If you’re seriously looking for horsepower, there is also HPC powered excel and SQL powered excel (aka PowerPivot). Investment banking traders for example use these.
Yeah, the iterations are going to get you no matter what. It might be possible to script this out so that it commits certain arrays to disk periodically, thereby avoiding filling up RAM (if RAM is even an issue, which it may not be). However, if Rnd() / RAND is being called at certain points and we need to check for duplicates, this could get tricky in some places. And things are still going to be CPU-bound, so at a minimum more processing power is needed to make the routine execute faster.
OP, what’s your hardware upgrade budget looking like?
PowerPivot is usable for Excel 2010, so I’d highly recommend it if the OP does upgrade to Office 2010 Beta. But, as Caldazar says, that’s not going to surmount the main problem, which is the millions of RAND calls.

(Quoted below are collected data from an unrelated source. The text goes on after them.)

Calculated properties

r2SCAN predicts that a (1 1 0)-oriented surface of orthorhombic Zr2Se (space group Pnnm) has a surface energy of 1.38 J/m2. r2SCAN gives a (10-17)-oriented surface of rhombohedral KGd2H2S2 (space group R-3m) a surface energy of 0.60 J/m2. r²SCAN+rVV10 predicts that a (1 0 3)-oriented surface of tetragonal Li3Cd6In3Te4Se8 (space group P-4) has a surface energy of 0.50 J/m2. r2SCAN predicts that the (112) surface of Ta7SnO (space group I-4m2) has a surface energy of 2.11 J/m2. r2SCAN gives a (1 0 1)-oriented surface of tetragonal silicon disulfide (space group I-42d) a surface energy of 0.12 J/m2. PBEsol predicts that a (20-21)-oriented surface of C14 HfAl2 (space group P63/mmc) has a surface energy of 1.79 J/m2. r2SCAN predicts that a (2 2 -3)-oriented surface of monoclinic PdHf7O16 (space group Cc) (remark: may be polar) has a surface energy of 1.53 J/m2. r2SCAN predicts that a (1 1 0)-oriented surface of double perovskite Sr2InSbO6 has a surface energy of 1.32 J/m2. r2SCAN predicts that a (2 1 0)-oriented surface of cubic BaPbSe2 (space group Fd-3m) has a surface energy of 0.36 J/m2. r2SCAN predicts that a (0 0 1)-oriented surface of tetragonal YPd5Hg2 (space group I4/mmm) has a surface energy of 1.02 J/m2. r2SCAN gives a (10-13)-oriented surface of hexagonal Sc2Co3Ga (space group P63/mmc) a surface energy of 1.88 J/m2. r²SCAN+rVV10 gives a (0 0 1)-oriented surface of orthorhombic BiCuS2 (space group Pnma) a surface energy of 0.40 J/m2. r2SCAN predicts that the (105) surface of SrFe2As2 (space group I4/mmm) has a surface energy of 0.76 J/m2. r2SCAN gives a (0 0 1)-oriented surface of CuAu-I Ga0.5Al0.5As a surface energy of 0.95 J/m2. r2SCAN predicts that a (1 1 -2)-oriented surface of monoclinic AgPd7O12 (space group P2/m) has a surface energy of 1.29 J/m2. r2SCAN gives a (1 0 1)-oriented surface of monoclinic Li5AlTe4 (space group P21/m) a surface energy of 0.23 J/m2. r²SCAN+rVV10 predicts that the (001) surface of CuGa2AsTe2 (space group I-4m2) (remark: may be polar) has a surface energy of 1.15 J/m2. r2SCAN predicts that the (10-10) surface of TbNi4B (space group P6/mmm) (no spin) has a surface energy of 2.18 J/m2. r2SCAN predicts that a (1 1 0)-oriented surface of tetragonal Cd2OS (space group I-42d) has a surface energy of 0.62 J/m2. r2SCAN predicts that the (0001) surface of Ti4CuC3 (space group P63/mmc) has a surface energy of 1.43 J/m2. r2SCAN gives the (310) surface of Ca12IrPb4 (space group Im-3m) a surface energy of 0.56 J/m2. r2SCAN gives the (121) surface of NdNiO3 (space group Pnma) a surface energy of 1.37 J/m2. r2SCAN gives a (1 1 2)-oriented surface of tetragonal Nb6O (space group P42/mnm) a surface energy of 2.03 J/m2. r2SCAN gives a (0001)-oriented surface of hexagonal NaY2S3 (space group P63/mmc) (a different cut) a surface energy of 0.65 J/m2.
We ran DFT-r2SCAN on LaNiAuAl5 in #44 and found that its average volume per atom is 18 Å^3/atom.
When Y8RhZn2 in #12 is calculated with DFT-r2SCAN, the DOS at the Fermi level is 0.60 per eV per atom.
When Li3SrCrN3 in #148 is calculated with DFT-HSE06, the maximum absolute local magnetic moment on Cr (atomic-sphere integration) is 0.67 μB.
When LiTeO2Cl in #11 is calculated with r²SCAN+rVV10, the O 2p orbital occupancy per atom is 5.0 and the VBM-referenced center of mass of the occupied O 2p partial DOS is -3.03 eV.
When YMnAlS4 in #74 is calculated with DFT-HSE06, the calculated minimum direct band gap is 1.51 eV.
We ran r²SCAN+U+rVV10 on Tl2CuCrBr6 in #225 and found that its unsigned quadrupole coupling constant (QCC) of Br is 232 MHz and its highest nuclear quadrupole resonance frequency of bromine is 116 MHz.
When Zr3Cu2AuAl3 in #189 is calculated with DFT-r2SCAN, the stiffness matrix element C11 is 224 GPa, the stiffness matrix element C12 is 76.3 GPa, the stiffness matrix element C13 is 102 GPa, the stiffness matrix element C33 is 210 GPa and the stiffness matrix element C44 is 99.4 GPa.
When Ca2ZnGa6 in #12 is calculated with DFT-r2SCAN, the color coordinate L* is 86, the a* (CIELAB colour) is 1, the b* coordinate in CIELAB colour space is 1 and the chroma in the CIE L*a*b* colour space is 1.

First-principles data

W₂Al (P3̄m1, No. 164) | r2SCAN | mean density of states in a window of roughly ±0.2 eV centred on EF: 0.479 states/eV per atom | Fermi-surface average of vF: 6.168 10⁵ m/s | unscreened plasma energy averaged over polarisation directions: 6.115 eV | unscreened plasma energy in the basal plane: 6.385 eV | unscreened plasma frequency along c: 5.536 eV | ρ0λ averaged over transport directions: 9.597 10⁻¹⁶ Ω m²
divanadium hydride (V₂H) (C2/m, No. 12) | HSEsol | calculated band gap: 0.0 eV; vs measured: VH0.5 (alloy): band gap = 0 eV (a metal, no gap)
MgHgSn₂P₄ (I4̄, No. 82), +0.8% axial strain in the [001] direction | vdW-DF-cx | strain-induced change in total energy: 0.230 meV atom⁻¹ | axial stress under uniaxial loading (tensile positive): 0.373 GPa
MgH₄O₂Br₂ (C2/m, No. 12) | r2SCAN | calculated minimum direct band gap: 5.204 eV
NaReCl₆ (R3̄, No. 148) | PBEsol | lowest zone-center optical phonon frequency (negative if imaginary): 53.10 cm^-1
MgIn₂ (Cmmm, No. 65) | HSE06 | calculated band gap: 0.0 eV
ScTaO₂ (R3m, No. 160) | LDA | mean density of states in a window of roughly ±0.2 eV centred on EF: 0.320 states/eV per atom | Fermi-surface average of vF: 3.304 10⁵ m/s
CrC (Cmcm) | LDA | mean density of states in a window of roughly ±0.2 eV centred on EF: 0.577 states/eV per atom | Fermi-surface average of vF: 3.640 10⁵ m/s
Ni₂Ga₂Sn (P3̄m1, No. 164) | r2SCAN+rVV10 | volume per atom: 15 Å^3/atom
Cs2HgClBr3 (Immm), +1% biaxial strain in the (100) plane | r2SCAN | lowest zone-center optical phonon frequency (negative if imaginary): 30.34 cm^-1 | mean clamped-ion dielectric constant: 3.338 | long-wavelength refractive index n∞ averaged over polarisation directions: 1.827
CdBeZn₂S₄ (R3m, No. 160) | LDA | enthalpy of formation: -0.9 eV/atom
SrGaTlS4 (P4/nbm) | r2SCAN0 | volume per atom: 25 Å^3/atom
Ti₃Ru (P4/mmm, No. 123) | OFR2 | mean density of states in a window of roughly ±0.2 eV centred on EF: 1.235 states/eV per atom | Fermi-surface average of vF: 2.779 10⁵ m/s
rhombohedral barium titanate, (112̄0)-plane biaxial strain: -1.6% | r2SCAN | lowest zone-center optical phonon frequency (negative if imaginary): 147.8 cm^-1 | mean clamped-ion dielectric constant: 5.477 | long-wavelength refractive index n∞ averaged over polarisation directions: 2.340; vs measured: unstrained BaTiO3 (P4mm): electronic permittivity = 5.76 (approximate, square of visible refractive index 2.4), refractive index = 2.4 (average)
MgScRh (I4mm, No. 107) | PBEsol | enthalpy of formation: -0.6 eV/atom
MgBiO3 (R-3), -2% biaxial strain in the (10-10) plane | BEEF-vdW | strain-induced change in total energy: 8.061 meV atom⁻¹ | half-trace of the in-plane stress tensor (compression negative): -4.389 GPa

I think it would be easy to do what you are doing with SAS. Just yesterday I was creating random combinations of five variables, some discrete and some continuous, and calculating two results,with a total of about 25 or so intermediate variables, and 200,000 observations (in Excel that would be 25 columns and 200,000 rows). Each one would run a minute or two on my 2 year old laptop. I’ve run narrower datasets with a few million observations, and datasets with thousands of variables and a hundred or so observations, no problem. I can’t imagine trying to make Excel do that sort of thing (though I admit I don’t know much about Excel and can’t really use it, as it never seemed worth learning). When did they get rid of the 64,000 row limit?
I understand you have the investment in work till now and it would be extra effort to learn something new. Still, SAS would make this a cinch.

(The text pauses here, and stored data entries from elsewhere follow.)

First-principles data

Q: What does r2SCAN+rVV10 give for the reaction C2H5S* → C2H5* + S* at a full inhibitor layer of ethanethiol (bound by EtSH → C2H5S* + ½ H2; 6.1 per nm²) on bare W(110) (1.48 nm² cell) (remark: other bonds change too)?
A: The Bader charge of the reacting W atom at the transition state is 0.31 e, the Bader charge of the reacting C atom at the transition state is -0.21 e and the Bader charge of the reacting S atom at the transition state is -0.75 e.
{"formula": "Hf at the Σ5 (310)[001] symmetric tilt grain boundary in fcc Cu", "case": "substituting on the most compressed Cu site, one solute atom per 0.81 nm²", "xc": "r²SCAN", "remark": "this method missed its lab check", "E_seg relative to a substitutional site in bulk Cu (negative if bound) [eV]": 0.26}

First-principles data

When beta-Y2Si2O7 in C2/m (+3% uniaxial strain along [001]) is calculated with r²SCAN, the calculated band gap is 5.53 eV.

| Compound | System | Theory | Voronoi spin population of the atom [electrons] |
|---|---|---|---|
| low quartz (silica) | aluminum–aluminum complex (Al_{Si}–Al_{Si}), charge -1, spin 1/2, about C1 symmetry, nucleus: Si with 4 O at 1.58 to 1.62 Å, 3.47 Å from the atom with the most spin | r2SCAN on HSE06 geometries | 0.000 |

Calculated properties

According to HSE06, indium niobate (C2/m) has an E_f of -2.31 eV per atom. According to r2SCAN+rVV10, In₄Sb₄Sn (I4/m) has an E_f of 0.11 eV per atom. At the r²SCAN level, Ni₂S₂Tl (I4/mmm) shows an E_f of -0.39 eV per atom. According to HSE06, Ag₁₅Ga₁₆S₈Se₂₄Tl (P1) has an E_f of -0.58 eV per atom. At the BEEF-vdW level, MgPd₃ (I4/mmm) shows an E_f of -0.48 eV per atom. At the optB86b-vdW level, HgNa₂Te₂ (Ibam) shows an E_f of -0.59 eV per atom. According to HSE06, Al₄BaO₁₂Sb₂ (I4/m) has an E_f of -2.58 eV per atom. According to r²SCAN, Mg8PdAl15O32 (R-3m) has an E_f of -3.11 eV per atom. According to r²SCAN, Tm6CoBi2 (P-62m) has an E_f of -0.54 eV per atom. At the r2SCAN+rVV10 level, Ag₂BeGeS₄ (I-4) shows an E_f of -0.53 eV per atom. According to r2SCAN+U, CaCu2V2O8 (P21/c) has an E_f of -2.11 eV per atom. According to HSE06+D3, tungsten disulfide (P6₃/mmc) has an E_f of -0.91 eV per atom. Measurements on it find a formation enthalpy of -259.4 kJ/mol (hexagonal, 298 K).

Calculated properties

Q: What does HSE06 on r²SCAN+rVV10 geometries give for the 180° domain wall on the (100) plane in tetragonal PbTiO3 (at +1% biaxial strain across the polar axis) (remark: not checked against measurements)?
A: The calculated Eg (of a single domain, on the supercell's k-mesh) is 2.90 eV, the calculated Eg (with the walls, on the supercell's k-mesh) is 2.98 eV, the valence band maximum referenced to the monodomain VBM is -0.05 eV and the conduction band minimum relative to that of a single domain is 0.03 eV.

Q: What does LDA give for zinc blende GaN co-doped with 4.17% Li and 8.33% Zr on the cation sites (stress-free, one quasi-random Ga42Zr4Li2N48 cell) (remark: the same calculation in HSE06 missed its lab check)?
A: The calculated Eg (counting any defect levels) is 1.41 eV.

I only heard about R recently and haven’t used it, but think it too would do this just fine. It’s free and Wikipedia says something like “R has become the default tool for statisticians”.
Cite? 32bit Win XP will in theory address 2^32-1 Mb of RAM (4gb), but various other components (onboard video etc) will use up some, usually leaving you with about 3.5Gb. See this page from Microsoft.
Over the past day or so I downloaded Access 2010 Beta. It seems like that will do the trick. I can modify my VBA script, and use query’s to list all the columns I need downloaded and perform on-the-fly randomization. I’m sure SAS and some of the other tools will work, but this allows me to tweak my existing VBA scipt.
I may still run into a roadblock, but thanks for all the advice!
That sounds like a trivial program to write in Perl, and it would scale probably at least 2 more orders of magnitude on a small computer by today’s standards, without any memory issues at all, as there would be no need to keep it all in memory at the same time.